9. At least one computer for implementing a hardness test, comprising:

memory that stores a set of executable instructions for performing the hardness test; and

a non-transitory processor;

wherein the executable instructions, when executed by the processor, perform a first measurement procedure comprising forming an indentation by pressing an indenter loaded with a predetermined load with respect to a test specimen for verification in a predetermined environment, and measuring, for a plurality of times under a same condition, an indentation history curve detecting an amount of displacement of the indenter and a test force loaded on the indenter during the formation of the indentation;

wherein the executable instructions, when executed by the processor, perform a setting procedure comprising setting a predetermined range of variation in load loading history curves based on load loading history curves, formed during load loading, of the plurality of the indentation history curves obtained by the first measurement procedure;

wherein the executable instructions, when executed by the processor, perform a second measurement procedure comprising measuring an indentation history curve under a same condition as the first measurement procedure with respect to the test specimen for verification in an actual usage environment; and

wherein the executable instructions, when executed by the processor, perform a judging procedure comprising judging whether a load loading history curve of the indentation history curve measured by the second measurement procedure is within the predetermined range of variation in a load loading history curve set by the setting procedure.

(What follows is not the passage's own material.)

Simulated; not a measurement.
{"fragment": "Si2H6", "formula": "Si2H6", "covered_by": "acac*, 3 in the cell, or 1.9 a nm²", "abbreviations": {"acac": "acetylacetonate, C5H7O2"}, "face": "Ir(111)", "about": "Part of a network of reactions for the thermal atomic layer deposition of Ir on itself. The slab was cut from the crystal at rev-vdW-DF2's lattice (a = 3.859 Å), and is 11.1 Å thick, with its lowest 67% of atoms held. In rev-vdW-DF2's tests of this slab with Cl, CO and an adatom, a finer k-mesh than the energies' moved an energy of adsorption by up to 0.02 eV (1.0%), a wider cell (where the site was the same) by 0.05 eV (2.3%), and more held layers by 0.06 eV (2.9%), where the percentages are of those energies' mean size.", "method": "Plane-wave PAW DFT in our DFT code. rev-vdW-DF2 made the structures and vibrations, from starts that learned potentials proposed, and r²SCAN+rVV10, optB88-vdW and RPBE are single points on those structures. optB88-vdW is close kin to rev-vdW-DF2, so their agreement shows little. RPBE has no dispersion, so it binds large fragments too weakly, to the slab and to each other. A star marks what is adsorbed. Energies are electronic, with no zero-point energy unless they say so. PET-MAD ran with D3 dispersion. The slab is Ir150, with its lowest 100 atoms held, in a cell of 1.61 nm² by 32.5 Å, with a dipole correction. Its k-mesh is 2×2 shifted for structures and 3×3 shifted for energies, which are extrapolated from a Gaussian smearing of 0.2 eV. Each energy had a search for lower electronic states. rev-vdW-DF2's also tested for a magnet, and the other methods have spin only where it found one. In a bond or a structure the slab's atoms are marked (s) and the layer's (l), and z is from the slab's highest atom under the layer alone. Atoms count as bonded within 1.22 times the sum of their covalent radii plus 0.1 Å, and hollows of different stacking aren't told apart. The layer's copies are spectators, and whatever the equation names is added to them. Every structure has that same count, which stay whole on the slab but are arranged anew, and its energy is taken against the layer alone, as its own search arranged it, which needn't be the lowest way. What is added can squeeze the spectators into the rest of a small cell, which can cost more than on a wide face at this coverage. Only a metal atom that is added, bare or in a complex, may bond to spectators, and not if one of its ligands is their like. Any other bond to one counts as another species, and so as another step. Whether such a layer would form, or last at a process's temperature, isn't tested here.", "the_layer_alone_in_rev-vdW-DF2": {"copies_by_their_bonds": {"C to 1 Ir (×2); O to 1 Ir (×2)": 3}}, "known_errors": ["Against 9 binding energies of H, O and small molecules on Ru, Rh and Ir, derived from measurements, the mean absolute error was 0.33 eV (29% of the mean size) in rev-vdW-DF2, 0.49 (43%) in r²SCAN+rVV10, 0.33 (29%) in optB88-vdW and 0.29 (25%) in RPBE. In rev-vdW-DF2, all of them were too strong. RPBE's error is mostly that of NH₃ and two alkanes, which it binds too weakly or not at all. In rev-vdW-DF2, 7 differences between them of over 0.2 eV (0.61 on average) were 25% off, and 100% had the right sign. So rev-vdW-DF2 missed our pass mark (0.2 eV and 25%, with differences under 50% off and 85% right in sign). Trends between faces are barely tested. No measured case had a halogen, a precursor or a large ligand, or was on Mo or a compound.", "That check is of clean faces. Among spectators only two values were checked, water's binding among O on Ru and CO's barrier to burning among O on Rh (with 0.44 of a layer, against the measured 0.5), and the mean absolute error was 0.18 eV (20% of the mean size) in rev-vdW-DF2, 0.33 (37%) in r²SCAN+rVV10, 0.18 (21%) in optB88-vdW and 0.27 (30%) in RPBE. These are too few for a pass.", "A lower arrangement may exist. For 28 of 280 early fragments on covered faces, a saddle's descent lay over 0.07 eV below the search's state: for two large precursors by about 1 eV, or a third of their binding, and otherwise by up to 0.4 eV.", "Of 161 random states and tops on covered faces, a search twice as long from another seed found one lower by over 0.1 eV for 29 (18%), by 1.12 eV at most, and only a higher one for 25. It found one for 1 of the 2 that had none.", "In 14 random cases with no spin in the narrower cells, VASP's r²SCAN+rVV10 gave the saddles' heights over their two ends within 0.008 eV of this program's on average (1.0% of their mean size), and 0.04 eV at worst."], "search": "The learned potential PET-MAD relaxed 56 starts, and then 32 changes to the lowest. The starts brought the free molecule down onto the layer or into a hole in it, so a lower form may lie behind a barrier. Some were set aside, as it broke up (51 starts). Another learned potential relaxed the lowest again. DFT relaxed 4 of the proposed structures.", "reaction": "Si2H6(g) → Si2H6*", "its_energy_eV": {"covered": {"rev-vdW-DF2": -0.25, "r²SCAN+rVV10": -0.28, "optB88-vdW": -0.36, "RPBE": 0.18, "range": "0.54 eV, 202% of their mean size (0.11 eV without RPBE)", "signs": "differ"}}, "in_rev-vdW-DF2": {"bonded": "it lies clear of the slab", "bonds_to_the_slab_Å": "none, and the nearest contact is 4.28 Å", "own_bonds_Å": {"Si1–H2": 1.49, "Si1–H3": 1.49, "Si1–H4": 1.5, "Si1–Si5": 2.35, "Si5–H6": 1.5, "Si5–H7": 1.49, "Si5–H8": 1.5}, "bader_charge_e": 0.01, "bader_charges_e": {"Si1": 1.9, "H2": -0.65, "H3": -0.65, "H4": -0.65, "Si5": 1.97, "H6": -0.65, "H7": -0.62, "H8": -0.65}, "work_function_eV": {"the_layer_alone": 4.07, "with_it": 4.16}, "wavenumbers_cm-1": "32 41 47 59 66 124 188 361 375 417 610 615 814 886 908 915 923 929 2136 2143 2148 2153 2155 2171", "to_the_nearest_spectators_Å": ["Si1–H(l) 3.16", "Si5–H(l) 3.21", "Si5–H(l) 3.39"], "structure_Å": "Si1 0.00 0.00 6.79; H2 -0.39 0.06 8.23; H3 1.23 0.83 6.59; H4 0.34 -1.42 6.46; Si5 -1.75 0.78 5.43; H6 -2.92 -0.13 5.53; H7 -1.32 0.90 4.01; H8 -2.16 2.13 5.93; H(l) 1.11 -1.05 4.02; H(l) -3.62 2.99 4.02; H(l) 0.69 2.92 4.42"}, "notes": ["On the clean face it relaxed to SiH2* + SiH* + 3 H*.", "Some of the clean face's values are from a cell of another width."], "doubts": ["Some of these results are doubtful; see the notes after them."], "notes_on_the_results": {"doubts": ["In rev-vdW-DF2 3 of 4 starts of Si2H6* didn't stay as they were. The lowest of those became SiH3Si* + 3 H*, 3.02 eV below the given state, which may be short-lived.", "On PET-MAD 51 of 56 starts of Si2H6* broke up, so it may split where it reaches the slab, as most of those starts put it in a ready hole in the layer. Its state is only the lowest that stayed whole."]}, "run_times": ["a search for a fragment's layers with the learned potential PET-MAD (276 atoms): 7,503 s on 16 vCPUs (AMD EPYC).", "anneals by molecular dynamics, and relaxations with a learned potential, and not DFT (192 atoms): 112 s on one shared H100.", "relaxations with a learned potential, and not DFT, 2 runs (192 to 200 atoms): 2 to 3 s each on one shared H100.", "rev-vdW-DF2 relaxation of a slab in our DFT code, 8 runs (192 to 200 atoms): 478 to 2,640 s each on 16 vCPUs (AMD EPYC, Intel Xeon).", "a run of our DFT code that needed more memory, 2 runs (192 to 200 atoms): 279 to 563 s each on 16 vCPUs (AMD EPYC, Intel Xeon).", "rev-vdW-DF2 single point on a slab in our DFT code, with a search for lower electronic states (192 atoms): 841 s on 32 vCPUs (AMD EPYC).", "a search for a fragment's poses with the learned potential PET-MAD (158 atoms): 569 s on 16 vCPUs (AMD EPYC).", "a search for a fragment's poses among spectators with the learned potential PET-MAD (200 atoms): 1,471 s on 16 vCPUs (AMD EPYC).", "r²SCAN+rVV10 single point on a slab in our DFT code, with a search for lower electronic states, 2 runs (192 to 200 atoms): 761 to 841 s each on 16 vCPUs (AMD EPYC).", "optB88-vdW single point on a slab in our DFT code, with a search for lower electronic states, 2 runs (192 to 200 atoms): 290 to 586 s each on 16 vCPUs (AMD EPYC, Intel Xeon).", "RPBE single point on a slab in our DFT code, with a search for lower electronic states, 2 runs (192 to 200 atoms): 187 to 263 s each on 16 vCPUs (AMD EPYC).", "rev-vdW-DF2 single point on a slab in our DFT code, with a search for lower electronic states (192 atoms): 154 s on 16 vCPUs (AMD EPYC).", "a run of our DFT code that needed more memory (200 atoms): 965 s on 32 vCPUs (AMD EPYC).", "rev-vdW-DF2 single point on a slab in our DFT code, with a search for lower electronic states (200 atoms): 2,331 s on 60 vCPUs (Intel Xeon).", "rev-vdW-DF2 force constants of an adsorbate by finite differences in our DFT code, 2 runs (200 atoms): 1,233 to 2,396 s each on 16 vCPUs (AMD EPYC, Intel Xeon)."]}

10. The hardness test method according to claim 2 further comprising estimating a type of a disturbance in the actual usage environment based on the indentation history curve measured by the second measurement process.

11. The hardness test method according to claim 3 further comprising estimating a type of a disturbance in the actual usage environment based on the indentation history curve measured by the second measurement process.

12. The hardness test method according to claim 4 further comprising estimating a type of a disturbance in the actual usage environment based on the indentation history curve measured by the second measurement process.

13. The hardness test method according to claim 5 further comprising estimating a type of a disturbance in the actual usage environment based on the indentation history curve measured by the second measurement process.

14. The hardness test method according to claim 2, wherein the test specimen for verification is one of copper, aluminum and gold.

15. The hardness test method according to claim 3, wherein the test specimen for verification is one of copper, aluminum and gold.

16. The hardness test method according to claim 4, wherein the test specimen for verification is one of copper, aluminum and gold.

17. The hardness test method according to claim 5, wherein the test specimen for verification is one of copper, aluminum and gold.

18. The hardness test method according to claim 6, wherein the test specimen for verification is one of copper, aluminum and gold.